Mandi of OrganizingYourWay.net guest blogs today.
Photo by Bruce Turner
Whether you're grocery shopping on a strict budget or simply trying to stretch your budget as far as it will go, chances are you know exactly which deals you need to take advantage of and what is and isn't in your budget each week when you head to the store. A key part of making deal shopping work for you – without stress and frustration – is to have an organized shopping list so that you can still shop quickly without having to backtrack along the way to pick up items you've forgotten.
The easiest way to do this is to simply write your list in the order of the store aisles so that you can go down your list item by item. I've been writing my shopping lists this way for several years and have gotten so used to thinking this way that I'm now able to write my list by aisle without a second thought (which makes going to a different grocery store "fun"!), but I didn't start out doing that way.
When I first started writing aisle-by-aisle grocery lists, a friend and I drove to our local store and wrote down the aisle headers in order. I then created a master shopping list that we could both each use to write our lists , and it worked perfectly! (And it's especially helpful to write a list this way when sending your husband to the store for you because he knows if he's missed something before he gets to the end of the list.)

**Explore the material**:
1. According to the post on organized grocery lists, in what order should you write your shopping list?
2. List the four people that the post on organized grocery lists mentions either by name or by a word such as "friend", leaving out "I" and "you".

**Extracted material**:
Relaxed structures: HgZn3SeTe3

Hydrostatic pressure was applied to HgZn3SeTe3. The atoms and the lattice relaxed at each pressure.

HgZn3SeTe3 (R3m), relaxed in vdW-DF2 (VASP):
{"group": "R3m", "cell": {"a": 4.509, "c": 44.492}, "sites": [["Hg", "3a", 0, 0, 0.3759], ["Se", "3a", 0, 0, 0.9356], ["Te", "3a", 0, 0, 0.1908], ["Te", "3a", 0, 0, 0.4417], ["Te", "3a", 0, 0, 0.6801], ["Zn", "3a", 0, 0, 0.1291], ["Zn", "3a", 0, 0, 0.6185], ["Zn", "3a", 0, 0, 0.8783]]}

HgZn3SeTe3 (R3m), relaxed in r2SCANh (our DFT code):
{"group": "R3m", "cell": {"a": 4.316, "c": 42.528}, "sites": [["Hg", "3a", 0, 0, 0.6242], ["Se", "3a", 0, 0, 0.0639], ["Te", "3a", 0, 0, 0.3194], ["Te", "3a", 0, 0, 0.5588], ["Te", "3a", 0, 0, 0.8093], ["Zn", "3a", 0, 0, 0.1216], ["Zn", "3a", 0, 0, 0.3813], ["Zn", "3a", 0, 0, 0.8714]]}

HgZn3SeTe3 (R3m), relaxed in PBEsol+D3(BJ) (SIESTA):
{"group": "R3m", "cell": {"a": 4.276, "c": 42.106}, "sites": [["Hg", "3a", 0, 0, 0.3755], ["Se", "3a", 0, 0, 0.9368], ["Te", "3a", 0, 0, 0.191], ["Te", "3a", 0, 0, 0.441], ["Te", "3a", 0, 0, 0.6802], ["Zn", "3a", 0, 0, 0.1289], ["Zn", "3a", 0, 0, 0.6177], ["Zn", "3a", 0, 0, 0.8789]]}

HgZn3SeTe3 (R3m), at 1 GPa, relaxed in r2SCAN (our DFT code):
{"group": "R3m", "cell": {"a": 4.291, "c": 42.353}, "sites": [["Hg", "3a", 0, 0, 0.624], ["Se", "3a", 0, 0, 0.064], ["Te", "3a", 0, 0, 0.3197], ["Te", "3a", 0, 0, 0.5586], ["Te", "3a", 0, 0, 0.8093], ["Zn", "3a", 0, 0, 0.1216], ["Zn", "3a", 0, 0, 0.3816], ["Zn", "3a", 0, 0, 0.8712]]}

HgZn3SeTe3 (R3m), at 1 GPa, relaxed in PBEsol (our DFT code):
{"group": "R3m", "cell": {"a": 4.26, "c": 41.999}, "sites": [["Hg", "3a", 0, 0, 0.376], ["Se", "3a", 0, 0, 0.9362], ["Te", "3a", 0, 0, 0.1907], ["Te", "3a", 0, 0, 0.4413], ["Te", "3a", 0, 0, 0.6803], ["Zn", "3a", 0, 0, 0.1287], ["Zn", "3a", 0, 0, 0.6183], ["Zn", "3a", 0, 0, 0.8784]]}

HgZn3SeTe3 (R3m), at 1 GPa, relaxed in r2SCANh (our DFT code):
{"group": "R3m", "cell": {"a": 4.287, "c": 42.295}, "sites": [["Hg", "3a", 0, 0, 0.3759], ["Se", "3a", 0, 0, 0.9361], ["Te", "3a", 0, 0, 0.1907], ["Te", "3a", 0, 0, 0.4412], ["Te", "3a", 0, 0, 0.6805], ["Zn", "3a", 0, 0, 0.1286], ["Zn", "3a", 0, 0, 0.6185], ["Zn", "3a", 0, 0, 0.8784]]}

HgZn3SeTe3 (R3m), at 1 GPa, relaxed in HSE06 (our DFT code):
{"group": "R3m", "cell": {"a": 4.311, "c": 42.423}, "sites": [["Hg", "3a", 0, 0, 0.3757], ["Se", "3a", 0, 0, 0.9363], ["Te", "3a", 0, 0, 0.1906], ["Te", "3a", 0, 0, 0.441], ["Te", "3a", 0, 0, 0.6809], ["Zn", "3a", 0, 0, 0.1284], ["Zn", "3a", 0, 0, 0.6187], ["Zn", "3a", 0, 0, 0.8784]]}

HgZn3SeTe3 (R3m), at 2 GPa, relaxed in r2SCAN (our DFT code):
{"group": "R3m", "cell": {"a": 4.263, "c": 42.138}, "sites": [["Hg", "3a", 0, 0, 0.6238], ["Se", "3a", 0, 0, 0.0639], ["Te", "3a", 0, 0, 0.3199], ["Te", "3a", 0, 0, 0.5586], ["Te", "3a", 0, 0, 0.8093], ["Zn", "3a", 0, 0, 0.1216], ["Zn", "3a", 0, 0, 0.3817], ["Zn", "3a", 0, 0, 0.8712]]}

HgZn3SeTe3 (R3m), at 2 GPa, relaxed in PBEsol (our DFT code):
{"group": "R3m", "cell": {"a": 4.233, "c": 41.788}, "sites": [["Hg", "3a", 0, 0, 0.3761], ["Se", "3a", 0, 0, 0.9363], ["Te", "3a", 0, 0, 0.1908], ["Te", "3a", 0, 0, 0.4414], ["Te", "3a", 0, 0, 0.6802], ["Zn", "3a", 0, 0, 0.1288], ["Zn", "3a", 0, 0, 0.6181], ["Zn", "3a", 0, 0, 0.8784]]}

HgZn3SeTe3 (R3m), at 2 GPa, relaxed in r2SCANh (our DFT code):
{"group": "R3m", "cell": {"a": 4.26, "c": 42.083}, "sites": [["Hg", "3a", 0, 0, 0.6239], ["Se", "3a", 0, 0, 0.0638], ["Te", "3a", 0, 0, 0.3197], ["Te", "3a", 0, 0, 0.5587], ["Te", "3a", 0, 0, 0.8093], ["Zn", "3a", 0, 0, 0.1216], ["Zn", "3a", 0, 0, 0.3816], ["Zn", "3a", 0, 0, 0.8713]]}

HgZn3SeTe3 (R3m), at 2 GPa, relaxed in HSE06 (our DFT code):
{"group": "R3m", "cell": {"a": 4.282, "c": 42.195}, "sites": [["Hg", "3a", 0, 0, 0.3758], ["Se", "3a", 0, 0, 0.9363], ["Te", "3a", 0, 0, 0.1906], ["Te", "3a", 0, 0, 0.441], ["Te", "3a", 0, 0, 0.6807], ["Zn", "3a", 0, 0, 0.1285], ["Zn", "3a", 0, 0, 0.6186], ["Zn", "3a", 0, 0, 0.8784]]}

HgZn3SeTe3 (R3m), at 3 GPa, relaxed in r2SCAN (our DFT code):
{"group": "R3m", "cell": {"a": 4.238, "c": 41.94}, "sites": [["Hg", "3a", 0, 0, 0.6237], ["Se", "3a", 0, 0, 0.0639], ["Te", "3a", 0, 0, 0.32], ["Te", "3a", 0, 0, 0.5585], ["Te", "3a", 0, 0, 0.8093], ["Zn", "3a", 0, 0, 0.1216], ["Zn", "3a", 0, 0, 0.3819], ["Zn", "3a", 0, 0, 0.8711]]}

HgZn3SeTe3 (R3m), at 3 GPa, relaxed in PBEsol (our DFT code):
{"group": "R3m", "cell": {"a": 4.208, "c": 41.594}, "sites": [["Hg", "3a", 0, 0, 0.6238], ["Se", "3a", 0, 0, 0.0637], ["Te", "3a", 0, 0, 0.32], ["Te", "3a", 0, 0, 0.5586], ["Te", "3a", 0, 0, 0.8092], ["Zn", "3a", 0, 0, 0.1215], ["Zn", "3a", 0, 0, 0.382], ["Zn", "3a", 0, 0, 0.8712]]}

HgZn3SeTe3 (R3m), at 3 GPa, relaxed in vdW-DF2 (VASP):
{"group": "R3m", "cell": {"a": 4.389, "c": 43.55}, "sites": [["Hg", "3a", 0, 0, 0.3764], ["Se", "3a", 0, 0, 0.9358], ["Te", "3a", 0, 0, 0.1908], ["Te", "3a", 0, 0, 0.4418], ["Te", "3a", 0, 0, 0.6797], ["Zn", "3a", 0, 0, 0.1292], ["Zn", "3a", 0, 0, 0.6181], ["Zn", "3a", 0, 0, 0.8783]]}

HgZn3SeTe3 (R3m), at 3 GPa, relaxed in r2SCANh (our DFT code):
{"group": "R3m", "cell": {"a": 4.235, "c": 41.888}, "sites": [["Hg", "3a", 0, 0, 0.3762], ["Se", "3a", 0, 0, 0.9362], ["Te", "3a", 0, 0, 0.1907], ["Te", "3a", 0, 0, 0.4413], ["Te", "3a", 0, 0, 0.6802], ["Zn", "3a", 0, 0, 0.1287], ["Zn", "3a", 0, 0, 0.6183], ["Zn", "3a", 0, 0, 0.8785]]}

HgZn3SeTe3 (R3m), at 3 GPa, relaxed in HSE06 (our DFT code):
{"group": "R3m", "cell": {"a": 4.256, "c": 41.986}, "sites": [["Hg", "3a", 0, 0, 0.6241], ["Se", "3a", 0, 0, 0.0636], ["Te", "3a", 0, 0, 0.3194], ["Te", "3a", 0, 0, 0.5589], ["Te", "3a", 0, 0, 0.8093], ["Zn", "3a", 0, 0, 0.1215], ["Zn", "3a", 0, 0, 0.3816], ["Zn", "3a", 0, 0, 0.8715]]}

HgZn3SeTe3 (R3m), at 3 GPa, relaxed in PBEsol+D3(BJ) (SIESTA):
{"group": "R3m", "cell": {"a": 4.203, "c": 41.519}, "sites": [["Hg", "3a", 0, 0, 0.3758], ["Se", "3a", 0, 0, 0.9369], ["Te", "3a", 0, 0, 0.1911], ["Te", "3a", 0, 0, 0.4412], ["Te", "3a", 0, 0, 0.6797], ["Zn", "3a", 0, 0, 0.1291], ["Zn", "3a", 0, 0, 0.6172], ["Zn", "3a", 0, 0, 0.879]]}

**Responses**:
1. In the order of the store aisles.

2.
- Mandi
- Bruce Turner
- a friend
- your husband